An international team comprised of researchers from McGill University, Indiana University and the California Institute of Technology has now crunched the numbers, simulating how the nuclear particles interact at different layers of the neutron star.

Over the course of these simulations —  which required 2 million hours worth of processor time or the equivalent of 250 years on a laptop with a single good GPU — virtual nuclear pasta was stretched and deformed until it was pushed to its limits. The results suggest that the neutron star’s density made the nuclear pasta an astounding 10 billion times stronger than steel. It’s by far the strongest material in the universe.
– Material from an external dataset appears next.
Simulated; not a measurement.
{"material": "amorphous Si₀.₉Al₀.₁O₁.₉₅ on 4H-SiC", "family": "amorphous insulators on GaN and silicon carbide", "design": {"channel": "4H-SiC", "host": "Si", "guest": "Al", "share": 0.1, "nitrogen": 0}, "what": "one periodic stack of amorphous Si₀.₉Al₀.₁O₁.₉₅ and 4H-SiC(0001), with two interfaces", "formula": "Al4C120H24O84Si153", "method": "Quenched from the melt with the learned potential PET-MAD, and partly relaxed in r²SCAN with the channel's inner planes held. The barriers use this stack's line-up, HSE06 edges for the channel, and dielectric-dependent PBE0 edges for the vibrating glass. The channel is two mirrored halves, whose backs are capped with hydrogen and face each other across a gap.", "check_against_measurements": {"summary": "Barriers for holes were compared with 18 photoemission values from three groups, mostly of simple oxides on GaN. A change of insulator within one group's values was 0.63 eV off, against 1.03 eV for predicting no change, but among the metal oxides alone it was hardly better than predicting no change. Barriers for electrons failed the same check (1.6 eV off, no better than no change), and oxynitrides, the interface's own dipole and the other properties are unchecked.", "properties": {"barrier for holes": {"bar": "missed, with an error in a change of 0.63 eV, where 0.5 was allowed and predicting no change gives 1.03", "least_change_taken_as_resolved": "0.65 eV"}}, "failed": {"barrier for electrons": "an error in a change of 1.63 eV, against a bar of 0.50 and 1.60 for predicting no change"}}, "known_limit": "Against 12 measured cases on GaN and SiC, ten of this method's conduction edges were within about 0.8 eV, as often high as low. MgO's was about 3 eV too low, and that of an oxide of Al and Ti 1.5 eV too high. So a change in the barrier for electrons between insulators was no better than predicting none.", "caveats": ["By our own rule, a cell is partly crystallised if its cations' strongest Bragg peak is over half a perfect crystal's. Glassy ones have 0.15 to 0.4 of it, and some lie between.", "The hybrid's gaps of these glasses can miss those of real films by about 2 eV either way. Silica's is 9.9 eV against a measured 8.9 (Afanas'ev and Stesmans, 2000), and MgO's barriers on GaN are 2.3 eV for holes and 0.1 for electrons, against a measured 1.2 and 2.8 (Supardan and colleagues, 2019)."], "against_photoemission": "This very pair wasn't compared. In the check's SiO₂ on 4H-SiC, the insulator's conduction edge over the channel's valence edge is 0.13 eV above one group's measured value, and the barrier for holes is 0.88 eV above one group's measured value. This design may miss by another amount.", "quench_ps": 13.8, "partly_crystallised": false, "strongest_bragg_peak_of_the_cations": 0.236, "barriers_ev": {"electrons": 2.399, "holes": 3.783}, "r2scan_gap_at_one_k_point_ev": 1.674, "largest_force_left_ev_angstrom": 0.086, "structure_from_learned_potential": {"lattice_angstrom": [[9.228, 5.328, 0.0], [-9.228, 5.328, 0.0], [0.0, 0.0, 46.686]], "sites_fractional": [["Si", 0.0043, 0.5053, 0.5863], ["Si", 0.1688, 0.8347, 0.5855], ["Si", 0.9997, 0.9977, 0.5878], ["Si", 0.1647, 0.327, 0.5899], ["Si", 0.3305, 0.6686, 0.5861], ["Si", 0.3345, 0.1692, 0.5867], ["Si", 0.506, 0.5142, 0.5896], ["Si", 0.6668, 0.839, 0.5861], ["Si", 0.5007, 0.004, 0.5868], ["Si", 0.6637, 0.3347, 0.5869], ["Si", 0.8364, 0.6666, 0.5855], ["Si", 0.8371, 0.1812, 0.5883], ["C", 0.1671, 0.6694, 0.5715], ["C", 0.3346, 0.0032, 0.573], ["C", 0.1659, 0.1645, 0.5744], ["C", 0.3322, 0.4993, 0.5758], ["C", 0.4986, 0.8361, 0.5734], ["C", 0.4996, 0.341, 0.5744], ["C", 0.6701, 0.6725, 0.5732], ["C", 0.8365, 0.0082, 0.5754], ["C", 0.6674, 0.1695, 0.5734], ["C", 0.8328, 0.4975, 0.5735], ["C", 0.002, 0.8358, 0.573], ["C", 0.0058, 0.3382, 0.574], ["Si", 0.1666, 0.6669, 0.5322], ["Si", 0.3335, 0.0005, 0.5328], ["Si", 0.1664, 0.1661, 0.5335], ["Si", 0.3327, 0.499, 0.5341], ["Si", 0.4994, 0.8339, 0.533], ["Si", 0.4999, 0.3354, 0.5336], ["Si", 0.6667, 0.6671, 0.5331], ["Si", 0.8342, 0.002, 0.5338], ["Si", 0.667, 0.1672, 0.5331], ["Si", 0.8329, 0.4989, 0.533], ["Si", 0.0005, 0.8342, 0.5328], ["Si", 0.0014, 0.3342, 0.5335], ["C", 0.1667, 0.5, 0.5197], ["C", 0.3333, 0.8333, 0.5197], ["C", 0.1667, 1.0, 0.5197], ["C", 0.3333, 0.3333, 0.5197], ["C", 0.5, 0.6667, 0.5197], ["C", 0.5, 0.1667, 0.5197], ["C", 0.6667, 0.5, 0.5197], ["C", 0.8333, 0.8333, 0.5197], ["C", 0.6667, 1.0, 0.5197], ["C", 0.8333, 0.3333, 0.5197], ["C", 0.0, 0.6667, 0.5197], ["C", 0.0, 0.1667, 0.5197], ["Si", 0.1667, 0.5, 0.4791], ["Si", 0.3333, 0.8333, 0.4791], ["Si", 0.1667, 1.0, 0.4791], ["Si", 0.3333, 0.3333, 0.4791], ["Si", 0.5, 0.6667, 0.4791], ["Si", 0.5, 0.1667, 0.4791], ["Si", 0.6667, 0.5, 0.4791], ["Si", 0.8333, 0.8333, 0.4791], ["Si", 0.6667, 1.0, 0.4791], ["Si", 0.8333, 0.3333, 0.4791], ["Si", 0.0, 0.6667, 0.4791], ["Si", 0.0, 0.1667, 0.4791], ["C", 0.1667, 0.6667, 0.4656], ["C", 0.3333, 0.0, 0.4656], ["C", 0.1667, 0.1667, 0.4656], ["C", 0.3333, 0.5, 0.4656], ["C", 0.5, 0.8333, 0.4656], ["C", 0.5, 0.3333, 0.4656], ["C", 0.6667, 0.6667, 0.4656], ["C", 0.8333, 0.0, 0.4656], ["C", 0.6667, 0.1667, 0.4656], ["C", 0.8333, 0.5, 0.4656], ["C", 0.0, 0.8333, 0.4656], ["C", 0.0, 0.3333, 0.4656], ["Si", 0.1667, 0.6667, 0.4252], ["Si", 0.3333, 0.0, 0.4252], ["Si", 0.1667, 0.1667, 0.4252], ["Si", 0.3333, 0.5, 0.4252], ["Si", 0.5, 0.8333, 0.4252], ["Si", 0.5, 0.3333, 0.4252], ["Si", 0.6667, 0.6667, 0.4252], ["Si", 0.8333, 0.0, 0.4252], ["Si", 0.6667, 0.1667, 0.4252], ["Si", 0.8333, 0.5, 0.4252], ["Si", 0.0, 0.8333, 0.4252], ["Si", 0.0, 0.3333, 0.4252], ["C", 1.0, 0.5, 0.4118], ["C", 0.1667, 0.8333, 0.4118], ["C", 0.0, 0.0, 0.4118], ["C", 0.1667, 0.3333, 0.4118], ["C", 0.3333, 0.6667, 0.4118], ["C", 0.3333, 0.1667, 0.4118], ["C", 0.5, 0.5, 0.4118], ["C", 0.6667, 0.8333, 0.4118], ["C", 0.5, 1.0, 0.4118], ["C", 0.6667, 0.3333, 0.4118], ["C", 0.8333, 0.6667, 0.4118], ["C", 0.8333, 0.1667, 0.4118], ["Si", 1.0, 0.5, 0.3713], ["Si", 0.1667, 0.8333, 0.3713], ["Si", 0.0, 0.0, 0.3713], ["Si", 0.1667, 0.3333, 0.3713], ["Si", 0.3333, 0.6667, 0.3713], ["Si", 0.3333, 0.1667, 0.3713], ["Si", 0.5, 0.5, 0.3713], ["Si", 0.6667, 0.8333, 0.3713], ["Si", 0.5,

“A lot of interesting physics is going on here under extreme conditions and so understanding the physical properties of a neutron star is a way for scientists to test their theories and models,” says Matthew Caplan, co-author of the study. “With this result, many problems need to be revisited. How large a mountain can you build on a neutron star before the crust breaks and it collapses? What will it look like? And most importantly, how can astronomers observe it?”

Understanding the strength of the nuclear pasta is important for astrophysicists, whose observations of neutron stars are confined to the crust. The findings published in Physical Review Letters could also help scientists better understand gravitational waves like those detected last year when two neutron stars collided.